The normal distribution, perhaps following data transformation, has a central place in the analysis of multivariate data. Mahalanobis distances provide the standard test for outliers in such data. However, it is well known that the estimates of the mean and covariance matrix found by using all the data are extremely sensitive to the presence of outliers. When there are many outliers the parameter estimates may be so distorted that the outliers are ‘masked’ and the Mahalanobis distances fail to reveal any outliers, or indicate as outlying observations that are not in fact so.
Accordingly, several researchers have suggested the use of robust parameter estimates in the calculation of the distances. For example, Rousseeuw and van Zomeren (1990) used minimum volume ellipsoid estimators of both parameters in calculation of the Mahalanobis distances. More recent work such as Pison et al. (2002) or Hardin and Rocke (2005) uses the minimum covariance determinant (MCD) estimator.
Remark: There is now evidence that the application of highly robust procedures can produce a proportion of outliers much larger than expected. The implication is that the size of the outlier test may be very much larger than the nominal 5% or 1%. Many of these methods are designed to test whether individual observations are outlying. As do Becker and Gather (1999), we, however, stress the importance of multiple outlier testing and focus on simultaneous tests of outlyingness. Note that in this toolbox we develop methods that are intended, when the samples are multivariate normal, to find outliers in $\alpha \%$ of the data sets.

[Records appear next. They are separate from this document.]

{"compound": "MnNiO7V2", "space_group": "C2", "method": "r²SCAN", "remark": "not the ground state", "lattice constant a [Å]": 6.347, "lattice constant b [Å]": 8.553, "lattice constant c [Å]": 4.975, "density [g/cm³]": 4.123, "mean distance to the nearest neighbour [Å]": 1.774, "β of the conventional cell [°]": 102.4}
{"compound": "Cu2InO4", "space_group": "I41/a", "method": "r²SCAN", "lattice constant a [Å]": 5.507, "lattice constant c [Å]": 9.549, "density [g/cm³]": 7.016, "mean distance to the nearest neighbour [Å]": 1.926}
{"compound": "ordered MnGa0.25Al0.75", "space_group": "Pmmm", "system": "NM calculation", "method": "r²SCAN", "lattice constant a [Å]": 2.937, "lattice constant b [Å]": 4.046, "lattice constant c [Å]": 8.103, "density [g/cm³]": 6.388, "mean distance to the nearest neighbour [Å]": 2.482}
{"compound": "ordered Mg0.5Zn0.5PbTe2", "space_group": "I-4", "method": "GGA-PBEsol", "lattice constant a [Å]": 6.864, "lattice constant c [Å]": 12.79, "density [g/cm³]": 5.592, "mean distance to the nearest neighbour [Å]": 2.781}
{"compound": "ordered Cu2Zn0.5Cd0.5AlTe4", "space_group": "Amm2", "system": "+1% (001) biaxial strain", "method": "r²SCAN", "lattice constant a [Å]": 8.618, "lattice constant b [Å]": 8.603, "lattice constant c [Å]": 12.07, "density [g/cm³]": 5.593, "mean distance to the nearest neighbour [Å]": 2.600, "shortest distance from Cd to its first shell of neighbours [Å]": 2.801}
{"compound": "Bi2CaO6", "space_group": "P-31m", "method": "r²SCAN", "lattice constant a [Å]": 5.549, "lattice constant c [Å]": 5.004, "density [g/cm³]": 6.894, "mean distance to the nearest neighbour [Å]": 2.150}
{"compound": "CdMnTe2", "space_group": "Cm", "method": "r²SCAN", "lattice constant a [Å]": 7.863, "lattice constant b [Å]": 4.575, "lattice constant c [Å]": 7.884, "density [g/cm³]": 5.247, "mean distance to the nearest neighbour [Å]": 2.762, "β of the conventional cell [°]": 109.4}
{"compound": "CdHgZn3Se5", "space_group": "Imm2", "system": "+2% biaxial strain in the (001) plane", "method": "r²SCAN", "lattice constant a [Å]": 4.205, "lattice constant b [Å]": 4.206, "lattice constant c [Å]": 28.85, "density [g/cm³]": 5.883, "mean distance to the nearest neighbour [Å]": 2.517, "shortest distance from Cd to its first shell of neighbours [Å]": 2.648}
vanadium(IV) sulfide (VS2) [#160] by HISS → magnetic moment 0.3 μB/atom
Li5PTe [P4/mmm] by r2SCAN → ΔHf -0.9 eV/atom
PdTl2Br6 [#225] by r2SCAN (remark: doubtful) → mean high-frequency relative permittivity 5.844, n_avg (long-wavelength limit, mean over directions) 2.417
CdAg2TiS4 [#82] by LDA (remark: doubtful: it includes the strain energy of another functional's geometry) → ΔHf -0.7 eV/atom
Ti5Fe [#123] by TM → calculated Eg 0.0 eV
SnGe3S4 [#6], (001) biaxial strain, ε = -2.4% by r2SCAN+rVV10 → lowest Γ-point phonon frequency excluding acoustic modes (imaginary reported as negative) 41.96 cm-1
MgMnNi4Au2N2 [I4/mmm] by PET-OMat-S (machine-learned potential) (remark: not the ground state) → ΔHf -0.2 eV/atom
SrGe3Si [#107] by PET-MAD-S 1.6 (machine-learned potential) → arithmetic mean of the Voigt and Reuss shear moduli 9.96 GPa, E_Hill 28.25 GPa, elastic stiffness coefficient c11 78.04 GPa, elastic stiffness coefficient c12 58.89 GPa, elastic stiffness coefficient c13 38.15 GPa, elastic stiffness coefficient c33 93.54 GPa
DFT results

rVV10 predicts that C8H9N3O2Se2 (P-1) (remark: doubtful) has an electron effective mass m* of 5.13 mₑ.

Within r2SCAN+rVV10, trigonal SnMo2Se4Te2 in P3m1, trigonal is found to have a formation energy from the elements of -0.32 eV atom⁻¹.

Calculated properties

r²SCAN predicts that Ca2Au6Si [Fm-3m] has an absorptive part of the interband relative permittivity at 3 eV of 4.4 and an absorptive part of the interband relative permittivity at 5 eV of 4.3.
r2SCAN+rVV10 predicts that NiPdS4 [C2/c] has an absorptive part of the interband relative permittivity at 3 eV of 12 and an absorptive part of the interband relative permittivity at 5 eV of 5.0.
r²SCAN predicts that intermetallic Dy4CrGa12 [Im-3m] has an absorptive part of the interband relative permittivity at 0.5 eV of 113, an absorptive part of the interband relative permittivity at 0.75 eV of 68, an absorptive part of the interband relative permittivity at 1 eV of 46, an absorptive part of the interband relative permittivity at 1.25 eV of 40, an absorptive part of the interband relative permittivity at 1.5 eV of 36 and an absorptive part of the interband relative permittivity at 2 eV of 25.
r²SCAN gives thulium cobalt boride (TmCo3B2) [P6/mmm] an absorptive part of the interband relative permittivity at 3 eV of 13 and an absorptive part of the interband relative permittivity at 5 eV of 7.5.
r²SCAN gives intermetallic Ba2CuAg [Amm2] an absorptive part of the interband relative permittivity at 3 eV of 6.7 and an absorptive part of the interband relative permittivity at 5 eV of 2.3.
r²SCAN predicts that intermetallic CaV2Al20 [Fd-3m] has an absorptive part of the interband relative permittivity at 0.5 eV of 107, an absorptive part of the interband relative permittivity at 0.75 eV of 111, an absorptive part of the interband relative permittivity at 1 eV of 102, an absorptive part of the interband relative permittivity at 1.25 eV of 63, an absorptive part of the interband relative permittivity at 1.5 eV of 49 and an absorptive part of the interband relative permittivity at 2 eV of 32.
r²SCAN gives intermetallic MoCr4Pt [F-43m] an absorptive part of the interband relative permittivity at 3 eV of 25 and an absorptive part of the interband relative permittivity at 5 eV of 13.
r²SCAN gives intermetallic Mg2Ni3Zn [P63/mmc] an absorptive part of the interband relative permittivity at 3 eV of 11 and an absorptive part of the interband relative permittivity at 5 eV of 4.7.
r²SCAN gives intermetallic LaMg2AuGa [I4mm] an absorptive part of the interband relative permittivity at 0.5 eV of 65, an absorptive part of the interband relative permittivity at 0.75 eV of 45, an absorptive part of the interband relative permittivity at 1 eV of 32, an absorptive part of the interband relative permittivity at 1.25 eV of 28, an absorptive part of the interband relative permittivity at 1.5 eV of 27 and an absorptive part of the interband relative permittivity at 2 eV of 17.
r²SCAN gives LaNbSn3 [P63/mmc] an absorptive part of the interband relative permittivity at 3 eV of 18 and an absorptive part of the interband relative permittivity at 5 eV of 10.
r²SCAN gives intermetallic Mg3Au4Zn [P4/mmm] an absorptive part of the interband relative permittivity at 0.5 eV of 66, an absorptive part of the interband relative permittivity at 0.75 eV of 28, an absorptive part of the interband relative permittivity at 1 eV of 22, an absorptive part of the interband relative permittivity at 1.25 eV of 25, an absorptive part of the interband relative permittivity at 1.5 eV of 32 and an absorptive part of the interband relative permittivity at 2 eV of 14.
r²SCAN gives erbium rhodium silicide (ErRh3Si2) [Imma] an absorptive part of the interband relative permittivity at 0.5 eV of 38, an absorptive part of the interband relative permittivity at 0.75 eV of 44, an absorptive part of the interband relative permittivity at 1 eV of 37, an absorptive part of the interband relative permittivity at 1.25 eV of 27, an absorptive part of the interband relative permittivity at 1.5 eV of 23 and an absorptive part of the interband relative permittivity at 2 eV of 22.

| formula | symmetry | case | functional | result |
|---|---|---|---|---|
| tetragonal Ga$_5$PSb$_4$ | I$\bar{4}$ | neutral Sb-on-P antisite defect, 40 atoms per supercell | HSE06 hybrid DFT | theoretical widest gap near the Fermi level 1.169 eV; theoretical gap between filled and empty levels 1.169 eV |
| cubic Ti$_4$NiPt$_3$Ge$_4$ | P$\bar{4}$3m | - | GGA-PBEsol | electron effective mass 1.23 electron masses |
| RhPoBr | - | neutral vacant Rh site in a sheet, 36-atom simulation cell, with respect to the elemental phases | GGA-PBEsol | formation energy 1.3 eV |
| Rb2PtTe2 | Immm | (100) surface, 10.0 Å film | PET-OMat-S (machine-learned potential) | surface energy 0.6 J/m² |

Compound, Symmetry, System, observed, Functional, Remark, Result
CuCo5S8, F-43m, -, -, PBE, -, density of states within about 0.4 eV of the Fermi energy 0.567 states/eV per atom
BaAg3Ga4, P4/mmm, on the lattice of BaCu3Ga4, -, LDA, -, density of states within about 0.2 eV of the Fermi energy 0.409 states/eV per atom
rhombohedral ordered Cr2S1.5Se1.5, #146, +0.8% uniaxial deformation along [0001], -, r²SCAN, -, calculated minimum direct band gap 0.358 eV
orthorhombic Ni4PdPtFe2, #38, -1.5% uniaxial deformation along [001], -, PET-OMat-S (machine-learned potential), -, cell volume per atom 12.3 A^3/atom
MgCu2-type Ni2Sc, -, under biaxial strain of +0.5% in the (001) plane, unstrained Ni2Sc (Fd-3m): volume 13.84 Å³/atom (diffraction), PBEsol, -, cell volume per atom 13.2 A^3/atom
Ti3Ni3Al2, Pm, +2% biaxial strain in the (001) plane, -, MEAM (force field), -, cell volume per atom 14.2 A^3/atom
Cs2AgYCl6, Fm-3m, -, -, PBEsol, -, calculated band gap 3.69 eV
Al2NP, P3m1, -1% biaxial strain in the (0001) plane, -, r²SCAN, -, E(ε) − E(0) 2.535 meV per atom; mean in-plane stress (negative in compression) -2.668 GPa
orthorhombic Sn4Pt, #68, under biaxial strain of +1% in the (001) plane, -, rev-vdW-DF2, doubtful, E(ε) − E(0) 1.561 meV per atom
hexagonal La2O2S, -, -, -, GW (G₀W₀@PBE), -, calculated band gap 4.58 eV
α-LiAlO2, R-3m, -, -, r2SCAN+D3(BJ), -, calculated band gap 7.76 eV
Tl2Ga2SeSTe2, -, sheet, -, PBEsol, -, calculated minimum direct band gap 1.067 eV
ordered W0.5Mo0.5S2, -, "two-dimensional crystal, +0.5% equibiaxial in-plane strain", -, LDA, -, E(ε) − E(0) 0.725 meV per atom; mean normal membrane stress (tension positive) 0.912 N/m
monoclinic Ta3Ge4Si2, #5, sheared by +1.5% between the [010] and [001] axes, -, PET-OMat-S (machine-learned potential), -, E(ε) − E(0) 1.041 meV per atom; σ_shear 1.443 GPa
trigonal AlGaNAs, #156, under biaxial strain of -2% in the (0001) plane, -, LDA, -, cell volume per atom 15.7 A^3/atom
trigonal InRh3Fe2, #164, under biaxial strain of +0.5% in the (11-20) plane, -, PET-OMat-S (machine-learned potential), -, cell volume per atom 14.8 A^3/atom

This chapter considers the following procedures.
unibiv implements robust univariate and bivariate analysis. Robust bivariate ellipses (together with univariate boxplots) are constructed for each pair of variables and it is possible to analyze the units falling outside these robust bivariate contours.
Smult and MMmult contain the implementation of S and MM estimators in multivariate analysis.
FSM and
FSMeda provide two routines which
implement the forward search in multivariate data analysis.
FSM implements an automatic outlier
detection procedure which has a simultaneous alpha close to the nominal and
a great power.
FSMeda has exploratory purposes. It
enables to store a series of quantities along the forward search (Mahalanobis
distances (MD), minimum MD outside subset, maximum MD among the units
belonging to subset in each step and other tests). Through the joint
analysis of the plots which monitor the progression of the statistics along
the forward search it is immediately clear to detect the observations that
differ from the bulk of the data. These may be individual observations that
do not belong to the general model, that is outliers. Or there may be a
subset of the data that is systematically different from the majority. The
monitoring of the progression of the statistics along the search not only
enables the identification of such observations, but also let us appraise
the effect that they have on parameter estimates and on inferences about
models and their suitability.
mcd and mve contain the implementation of MCD and MVE.
An alternative approach to robust multivariate estimation is based on projecting the sample points onto a set of univariate directions. Peña and Prieto (2001) suggested considering the set of 2v directions that are obtained by maximizing and minimizing the kurtosis coefficient of the projected data. They also proposed an iterative algorithm where each observation is repeatedly tested for outlyingness in these directions, using subsamples of decreasing size with potential outliers removed. Their final robust estimates, $\hat \mu_{PP}$ and $\hat \Sigma_{PP}$, are computed by using the observations which are considered not to be outliers at the end of the iterations. A calibration factor $k_{PP}$ is still required to allow for bias in estimation of $\Sigma$. The resulting (squared) robust Mahalanobis distances
$$ d_{(PP)i}=k_{PP}(y_i-\hat \mu_{PP})^T \hat \Sigma_{PP}^{-1}(y_i-\hat \mu_{PP}), \quad \quad \quad i=1,\dots,n, $$are compared with the $\{v(n-1)/(n-v)\}F_{v,n-v} $ distribution.
A comparison of the above procedures with the forward search in terms of size and power can be found in Riani et al. (2009). In this paper the authors show that procedure implemented in function FSM has superior power as well as good size and so is to be recommended. Similar computations referred to regression can be found in Perrotta and Torti (2010).